This isn’t some niche interest, either. Mickey Mouse reportedly boasts a 98 percent recognition rate among children across the globe between ages 3 and 11.

Clegg’s brand attachment runs in her blood. A former Disney World employee — or “cast member,” in Disney lingo — Clegg credits her grandfather, a management professor at Texas A&M who spent his sabbatical in 2000 working at Disney World, as her “Disney soul mate.” He passed away this past Christmas; “It’s a Small World” played at his funeral. Says Clegg, who wore a Mickey Mouse pin at the service, “At the depths of his heart and his inner being, he was a Disney fan.”

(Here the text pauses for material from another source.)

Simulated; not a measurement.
{"formula": "Zr2SiP3", "space_group": "P-4m2", "property": "orbital make-up of the electronic states", "method": {"name": "r²SCAN, with Löwdin's projections of the states", "program": "our DFT code", "known_error": "In our tests on 61 crystals, our DFT code and VASP agreed within 0.05 eV on a centre and 1 point on a share nine times in ten, but another choice of orbitals often changes a share by 10 to 60% of itself, and typically moves a centre by 0.1 eV, or by 0.3 for an early metal's d and 0.7 for a metal's p."}, "notes": ["Our DFT code projects the states on free atoms' orbitals, made orthogonal by Löwdin's method, and our own script averages over energy, so counts and shares are approximate.", "A shell's centre is the mean energy of the middle 80% of its filled states, over all its element's atoms, and its marks are the means around their 10% and 90% points. Its count includes its share of the bonds, so a formally empty shell has one too.", "Energies are from the Fermi level, and states are counted down to −17 eV. A shell may have gaps between its marks, so its centre is a mean and needn't be a level. Weight in a distant band can pull a mark far out, and the centre too.", "Densities of states are of both spins, and are converged to about 5%, except beside narrow peaks and in dips. Those at the Fermi level are averaged over about 0.1 eV, so beside a steep edge they take in its tail.", "The rest of the states lies in shells that aren't named, such as most elements' outer s, or in no orbital, as between the atoms. Most metals' empty p shells aren't projected on, so their neighbours' counts and shares take in part of that weight."], "values": {"filled_shells": {"Zr 4d": {"electrons_per_atom": 3.1, "centre_eV": -2.95, "lower_mark_eV": null, "upper_mark_eV": -0.9}, "Si 3p": {"electrons_per_atom": 2.7, "centre_eV": null, "lower_mark_eV": null, "upper_mark_eV": -1.1}, "P 3p": {"electrons_per_atom": 3.6, "centre_eV": -3.22, "lower_mark_eV": -6.7, "upper_mark_eV": -1.2}}, "states_at_the_fermi_level_per_eV_per_atom": 0.27, "mean_states_per_eV_per_atom_in_ranges_from_the_fermi_level": {"−1.5 to 0 eV": 0.4, "−0.3 to 0 eV": 0.29, "0 to 0.3 eV": 0.24, "0 to 1.5 eV": 0.23}, "shares_at_the_fermi_level_percent": {"P 3p": 44, "Zr 4d": 34, "Si 3p": 10, "the rest": 12}, "states_at_the_fermi_level_per_eV_per_atom_of_its_element": {"Zr 4d": 0.28, "Si 3p": 0.16, "P 3p": 0.23}}, "structure": {"cell": {"a": 3.536, "c": 8.102}, "sites": [["Zr", "2g", 0, 0.5, 0.2694], ["Si", "1a", 0, 0, 0], ["P", "1b", 0.5, 0.5, 0], ["P", "2g", 0, 0.5, 0.6129]], "relaxed_in": "r²SCAN", "starting_structure": "a guess, made by putting other elements into a structure that a learned potential had relaxed, and scaling its cell"}, "ground_state": {"method": "r²SCAN", "program": "our DFT code", "energy_above_hull_meV_per_atom": 105, "magnetic_order": "none"}, "notes_on_the_results": {"notes": ["Part of Si 3p lies far down, among the s bands, which pull its lower mark down to −11.0 eV, and can pull its centre too, which comes out at −4.10 eV, so neither is given as a value.", "Part of Zr 4d lies far down, among the s bands, which pull its lower mark down to −8.5 eV, so that isn't given as a value.", "Within 1.5 eV of the Fermi level the density of states, per eV and atom and averaged over about 0.1 eV, is highest (1.03) at the lower end of that range. Within 1.5 eV of the Fermi level it is lowest (0.16) at +0.70 eV."]}, "run_times": {"this_property": ["Our DFT code, r²SCAN single point with density of states (6 atoms, 500 k-points, 2,888-point k-mesh for the density of states): 35 s on 4 vCPUs (AMD EPYC)."]}}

The word “fan” gets thrown around plenty when it comes to companies and public figures, but the fanship surrounding Disney rivals fan culture around sports, and strolling through Disney feels like funneling into an NFL stadium or MLB ballpark. “Everyone’s wearing the team colors,” agrees Brantley. The end goals of wearing LeBron James’s number at a Cavs game and a Jack Skellington tuxedo T-shirt for Haunted Mansion are the same: show loyalty to your fave all-star and participate in some good, clean group identification. You can, says Van Maanen, “join the crowd, [and] be a player vicariously.”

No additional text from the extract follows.